What a cheap trick. Here Rockford, Illinois’ finest put out Heaven Tonight which I considered the coolest album in the galaxy, only to follow it up with Cheap Trick at Budokan and the heinous “I Want You to Want Me,” which I’ve had to suffer through like 80,000 times over the years. Every single person I know loves the damn song. I’d sooner listen to the death rattle of a unicorn.
That said, 1978’s Heaven Tonight–the band’s third–still makes me as giddy as an axe-wielding maniac at remote summer camp. It’s a knee-trembling, rock ‘em sock ‘em, wham bam than you ma’am classic, and it solidly established Cheap Trick amongst America’s Power Pop elite alongside the Raspberries, Big Star, and (my campy faves) Redd Kross.
What set Cheap Trick apart from the power pop pack was hard rock crunch. They infused their catchy melodies with steroids: had they been ML baseball players they’d have gone the way of Mark McGwire and Sammy Sosa. Songs such as “Surrender,” “On the Radio,” and “How Are You” may not be cement mixers, but “High Roller,” “Auf Wiedersehen,” and “Stiff Competition” all fall into Robert Christgau’s characterization of Heaven Tonight as “power-tooled hard rock product.”
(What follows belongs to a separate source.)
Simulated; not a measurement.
{"formula": "Ga2TeSeS", "space_group": "Cc", "property": "electric field gradients and quadrupole couplings", "method": {"name": "r²SCAN+rVV10", "program": "dft", "known_error": "In our tests on 74 crystals, 83 quadrupole couplings of various elements lay typically 10% from the measured ones, and within 25% four times in five, though small ones can be far off."}, "notes": ["The gradients are for atoms at rest. Vzz is the tensor's principal value of largest size. A coupling is the size of eQVzz/h, for the isotope's tabulated quadrupole moment Q (Stone, IAEA, INDC(NDS)-0833, 2021). A site's number counts its element's sites in the structure's order.", "Spin–orbit coupling is left out, which can move the gradients at and beside Te. In our tests it moved some heavy elements' by next to nothing, and Bi's in Bi₂Se₃ by over half.", "The remaining notes are on the crystal's structure and ground state.", "Without spin–orbit coupling, a narrow gap in r²SCAN+rVV10 of a compound of Sb, Te, Hg or Tl can be too wide as well as too narrow."], "structure": {"cell": {"a": 11.77, "b": 7.037, "c": 7.201, "beta": 120.04}, "sites": [["Ga", "4a", 0, 0.0655, 0], ["Ga", "4a", 0.1703, 0.4133, 0.4928], ["Te", "4a", 0.2201, 0.1005, 0.6913], ["Se", "4a", 0.0339, 0.4071, 0.103], ["S", "4a", 0.3707, 0.427, 0.126]], "relaxed_in": "r²SCAN+rVV10", "starting_structure": "a calculated one from the Open Quantum Materials Database"}, "values": {"sites": {"Ga1": {"Vzz_1e21_V_per_m2": -4.95, "asymmetry": 0.11, "Vzz_axis": "towards a neighbouring Te", "isotope": "69Ga", "quadrupole_coupling_size_MHz": 20.5, "highest_NQR_line_MHz": 10.3}, "Ga2": {"Vzz_1e21_V_per_m2": -4.23, "asymmetry": 0.63, "Vzz_axis": "towards a neighbouring Te", "isotope": "69Ga", "quadrupole_coupling_size_MHz": 17.5, "highest_NQR_line_MHz": 9.32}, "Te": {"Vzz_1e21_V_per_m2": -52.1, "asymmetry": 0.39}, "Se": {"Vzz_1e21_V_per_m2": -20.3, "asymmetry": 0.23}, "S": {"Vzz_1e21_V_per_m2": -10.7, "asymmetry": 0.26, "isotope": "33S", "quadrupole_coupling_size_MHz": 17.9, "highest_NQR_line_MHz": 9.06}}}, "ground_state": {"method": "r²SCAN+rVV10", "program": "dft", "energy_above_hull_meV_per_atom": 54, "magnetic_order": "none"}, "notes_on_the_results": {"notes": ["By Löwdin's projections, Ga1's p orbital along the axis of Vzz holds 0.63 electrons, and the two across it 0.54 each on average; Ga2's p orbital along the axis of Vzz holds 0.63 electrons, and the two across it 0.56 each on average. These counts move charge from anions to cations, so they compare only between sites with like neighbours, and to about 0.03 electron. In our tests an imbalance of under 0.2 electron followed the gradient poorly."]}, "run_times": {"this_property": ["r²SCAN+rVV10 single point with electric field gradients (10 atoms, 144 k-points): 50 s on 4 vCPUs (Intel Xeon).", "r²SCAN+rVV10 single point (10 atoms, 144 k-points): 54 s on 4 vCPUs (Intel Xeon).", "Together these used 6.9 vCPU-minutes."]}}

Heaven Tonight is a case of eclecticism at work. “Surrender” is an ecstatic-making monument, like Mount Rushmore but with a better chorus. And it’s funny to boot. Robin Zander comes downstairs to discover his parents going at it, and with his Kiss records playing to boot. It’s a friendly bridge across the generation gap; if the kids are alright, so are the parents. Mom and dad aren’t out of it, they’re with it, and it’s a life-altering revelation.
“Stiff Competition” is AC/DC sans annoying screech. On “On Top of the World” Cheap Trick and the B-52s meet in a harmonic convergence. “On the Radio” isn’t as good as the Raspberries’ “Overnight Sensation (Hit Record),” but the vocals are killer and the DJ patter is a nice touch. The jive-happy rockabilly pastiche “California Man” sounds like a song by Move’s Roy Wood, probably because it is.
“High Roller” boasts a power chord capable of electrifying every fence from here to Wyoming, a chorus that is pure sugar sugar and the very funny opening line “Jump in my love car.” “Takin’ Me Back” has a New Wave feel via keyboardist Jai Winding. “Auf Wiedersehen” is a funny suicide note in four languages and reminds me of a grave marker I saw in Vienna’s Grinzing Cemetery a cheery “Auf Wiedersehen!” engraved on it. Who says your Germanic peoples lack a sense of humor?
Ironically, the pomp-rocking title cut is my least favorite song on the album. “How Are You” opens with some cheesy lounge piano only to go perky-quirky on you, and while it begins life as your standard love song it soon turns sour (“I heard your voice/I couldn’t stand it… you even scare my friends!”). Lionel Richie’s “Hello” it ain’t. LP closer “Oh Claire” is a snippet from what may or may not be a live show and gives drummer Bun E. Carlos a chance to strut his stuff.
I saw Cheap Trick once and Bob Pollard of Guided by Voices sauntered onto stage swigging from a bottle of tequila to join the band in a life-affirming rendition of “Surrender” and I will carry the memory to the grave. Which I intend to have engraved with the words Auf Wiedersehen!